The soldiers form the most respectable and the only disciplined part of the male population in a city like Rome. One often sees, of course, battalions of men from all the Italian provinces, youths of twenty just enrolled, and among them there is seldom a vicious face. For these are the mothers' sons, and they compare very favourably with our "Tommies." The same cannot be said of the other youths who throng the city. Perhaps seven-tenths of the crime is committed by lads in their teens and early twenties; I have heard a Senator declare that there are boys of twelve in the prisons who are already perfetti criminali; and surely nowhere in Europe are boys and youths worse trained. The most appalling phenomenon, however, is the existence of a degraded type, of all and every age, usually belonging to the decently-clothed classes, whose outrages on decency were described by an Italian in a Roman newspaper as "enough to sicken the coarsest navvy." These practices, according to some old Romans, are one of the results of the French occupation, but such an explanation of occurrences which are to be met with nowhere else in Europe or out of it, must be taken with all reserve. Gaolbirds like these molest women with impunity; and the amor proprio of the vile nature awakes just in time to heap further outrage when this molestation is resented. Women have always been hustled in the Roman streets, and as Italian ladies are only now beginning to walk unaccompanied, the foreign visitors bear the brunt of the amiable practice still in vogue of not moving on the narrow pavements, but leaving the lady to take the gutter. Such conduct from men to women contrasts strangely with the courtesy so often extended even to beggars; and a woman of the people, a servant or a porteress, will invite the beggar who is interrupting your conversation to desist, with such phrases as: "Move aside a little; Do me this pleasure."

Courtship and Marriage

It will be astonishing to many, no doubt, to hear that courtship in Italy is a prosaic affair. Of passion there is plenty and to spare, but the tragic element does not enter every day, and then no sentiment comes in to disturb matters. After the first etiquette of the situation is over, and the letters vowing that you have il paradiso nel cuor—which are duly discounted by the peasant fiancée—have been written, things run uneventfully enough. A young Abruzzese servant—from the most saving population of Italy—became enthusiastic when recounting the virtues of his proposed bride to his mistress, which culminated with: "Signorina mia, è piena di biancheria"—"she is full of house linen."

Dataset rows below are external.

DFT results

1. RbNaTcBr6 [P-31c]: r2SCAN+rVV10 principal component of the electric field gradient at the bromine site 33.9 ×10²¹ V/m², asymmetry parameter η of the Br EFG tensor 0.08, unsigned quadrupole coupling constant (QCC) of Br 253 MHz, highest ν_NQR(Br) 127 MHz
2. Ga-1212 (GaCu2YSr2O7): r²SCAN principal component of the electric field gradient at the strontium site -3.18 ×10²¹ V/m², asymmetry parameter η of the Sr EFG tensor 0.55, unsigned quadrupole coupling constant (QCC) of Sr 23.5 MHz, highest ν_NQR(Sr) 3.82 MHz, principal component of the electric field gradient at the yttrium site -2.70 ×10²¹ V/m², asymmetry parameter η of the Y EFG tensor 0.16
3. CuSrLiF6 [P312]: r²SCAN principal component of the electric field gradient at the lithium site 0.00 ×10²¹ V/m², principal component of the electric field gradient at the strontium site -4.36 ×10²¹ V/m², asymmetry parameter η of the Sr EFG tensor 0.00, unsigned quadrupole coupling constant (QCC) of Sr 32.2 MHz, highest ν_NQR(Sr) 5.36 MHz, principal component of the electric field gradient at the copper site 0.27 ×10²¹ V/m²
4. Ca2InSi2 [P4/mbm]: r²SCAN principal component of the electric field gradient at the calcium site 1.32 ×10²¹ V/m², asymmetry parameter η of the Ca EFG tensor 0.48, unsigned quadrupole coupling constant (QCC) of Ca 1.30 MHz, highest ν_NQR(Ca) 0.271 MHz, principal component of the electric field gradient at the indium site -6.27 ×10²¹ V/m², asymmetry parameter η of the In EFG tensor 0.00
5. TlAg2PO4 [I222]: r²SCAN principal component of the electric field gradient at the oxygen site 7.92 ×10²¹ V/m², asymmetry parameter η of the O EFG tensor 0.61, unsigned quadrupole coupling constant (QCC) of O 4.90 MHz, highest ν_NQR(O) 1.38 MHz
6. BeCaAsF [P4/nmm]: r²SCAN principal component of the electric field gradient at the fluorine site 1.42 ×10²¹ V/m², asymmetry parameter η of the F EFG tensor 0.00
7. silver fluorosulfate [C2/m]: r2SCAN+rVV10 principal component of the electric field gradient at the fluorine site 23.8 ×10²¹ V/m², asymmetry parameter η of the F EFG tensor 0.04
8. ZnCaBaSb2 [Cmc21]: r2SCAN+rVV10 principal component of the electric field gradient at the barium site 4.38 ×10²¹ V/m², asymmetry parameter η of the Ba EFG tensor 0.81, unsigned quadrupole coupling constant (QCC) of Ba 25.0 MHz, highest ν_NQR(Ba) 13.8 MHz, principal component of the electric field gradient at the calcium site 1.18 ×10²¹ V/m², asymmetry parameter η of the Ca EFG tensor 0.05
9. Bi2PbF8 [C2/m]: r²SCAN principal component of the electric field gradient at the lead site 13.8 ×10²¹ V/m², asymmetry parameter η of the Pb EFG tensor 0.21, principal component of the electric field gradient at the bismuth site 9.59 ×10²¹ V/m², asymmetry parameter η of the Bi EFG tensor 0.45, unsigned quadrupole coupling constant (QCC) of Bi 97.8 MHz, highest ν_NQR(Bi) 16.0 MHz
10. Pt2YGe2 [P4/nmm]: r²SCAN principal component of the electric field gradient at the yttrium site 1.81 ×10²¹ V/m², asymmetry parameter η of the Y EFG tensor 0.00
11. Gd2Sr2Ge2O [I4/mmm]: r²SCAN principal component of the electric field gradient at the oxygen site 2.37 ×10²¹ V/m², asymmetry parameter η of the O EFG tensor 0.00, unsigned quadrupole coupling constant (QCC) of O 1.47 MHz, highest ν_NQR(O) 0.440 MHz
12. Ca3AsP [P21/c]: r2SCAN+rVV10 principal component of the electric field gradient at the arsenic site -2.88 ×10²¹ V/m², asymmetry parameter η of the As EFG tensor 0.62, unsigned quadrupole coupling constant (QCC) of As 21.6 MHz, highest ν_NQR(As) 11.5 MHz, principal component of the electric field gradient at the phosphorus site 2.15 ×10²¹ V/m², asymmetry parameter η of the P EFG tensor 0.52
13. SnPd6Ca12 [Im-3]: r²SCAN principal component of the electric field gradient at the calcium site 1.85 ×10²¹ V/m², asymmetry parameter η of the Ca EFG tensor 0.15, unsigned quadrupole coupling constant (QCC) of Ca 1.82 MHz, highest ν_NQR(Ca) 0.390 MHz, principal component of the electric field gradient at the palladium site 5.57 ×10²¹ V/m², asymmetry parameter η of the Pd EFG tensor 0.56
14. C7H8N4S [P21]: r2SCAN+rVV10 principal component of the electric field gradient at the sulfur site 18.8 ×10²¹ V/m², asymmetry parameter η of the S EFG tensor 0.89, unsigned quadrupole coupling constant (QCC) of S 31.6 MHz, highest ν_NQR(S) 17.8 MHz
15. FeCuLi2O4 [P2/m]: r2SCAN+U principal component of the electric field gradient at the copper site -1.33 ×10²¹ V/m², asymmetry parameter η of the Cu EFG tensor 0.40, unsigned quadrupole coupling constant (QCC) of Cu 7.07 MHz, highest ν_NQR(Cu) 3.63 MHz, principal component of the electric field gradient at the iron site 1.23 ×10²¹ V/m², asymmetry parameter η of the Fe EFG tensor 0.25
16. RhV [Cmmm]: r²SCAN principal component of the electric field gradient at the vanadium site -3.00 ×10²¹ V/m², asymmetry parameter η of the V EFG tensor 0.26, unsigned quadrupole coupling constant (QCC) of V 3.78 MHz, highest ν_NQR(V) 0.804 MHz, principal component of the electric field gradient at the rhodium site 0.75 ×10²¹ V/m², asymmetry parameter η of the Rh EFG tensor 0.62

There is among all Italian women more dignity in their relations with men than there is among English women. The Italian woman has a noble reticence, a power of self-protection, which imposes itself on lover and husband. She is not accustomed, as we are in modern times, to walking abroad unaccompanied, and there is no doubt that here the Englishwoman shows a self-respecting demeanour which is everywhere recognised as entitling her to all the respect she feels for herself. What I speak of is the Italian woman's attitude towards the man to whom she is engaged or married, in comparison with the Englishwoman's. The former will not serve her husband as an English or German frau will; nor, before marriage, will she lay herself out to keep the man at any cost as the English girl of the servant class will do. Here Italian self-respect is greater than English. The Roman woman of the lowest class habitually displays this personal dignity and reticence in the streets; and nowhere in Rome will you see such scenes as are to be witnessed on any bank holiday at a seaside place in England, on Saturday evenings in London, or in country towns after dark, among men and women of the lower middle class.

The Italian woman will avoid scandal to herself and hers at whatever cost; she will suffer any deprivation or loss to compass this, to keep her trouble from the eyes of the curious world. There is none of that vulgarity of soul—consummated in modern times among Anglo-Saxon peoples—which hastens to wash dirty linen in public. This is one reason why divorce is so distasteful in Italy, and especially to the women, who would one and all suffer individually in order to bind the man, to preserve the family and its honour, in preference to the enjoyment of the personal freedom which the looser bond implies.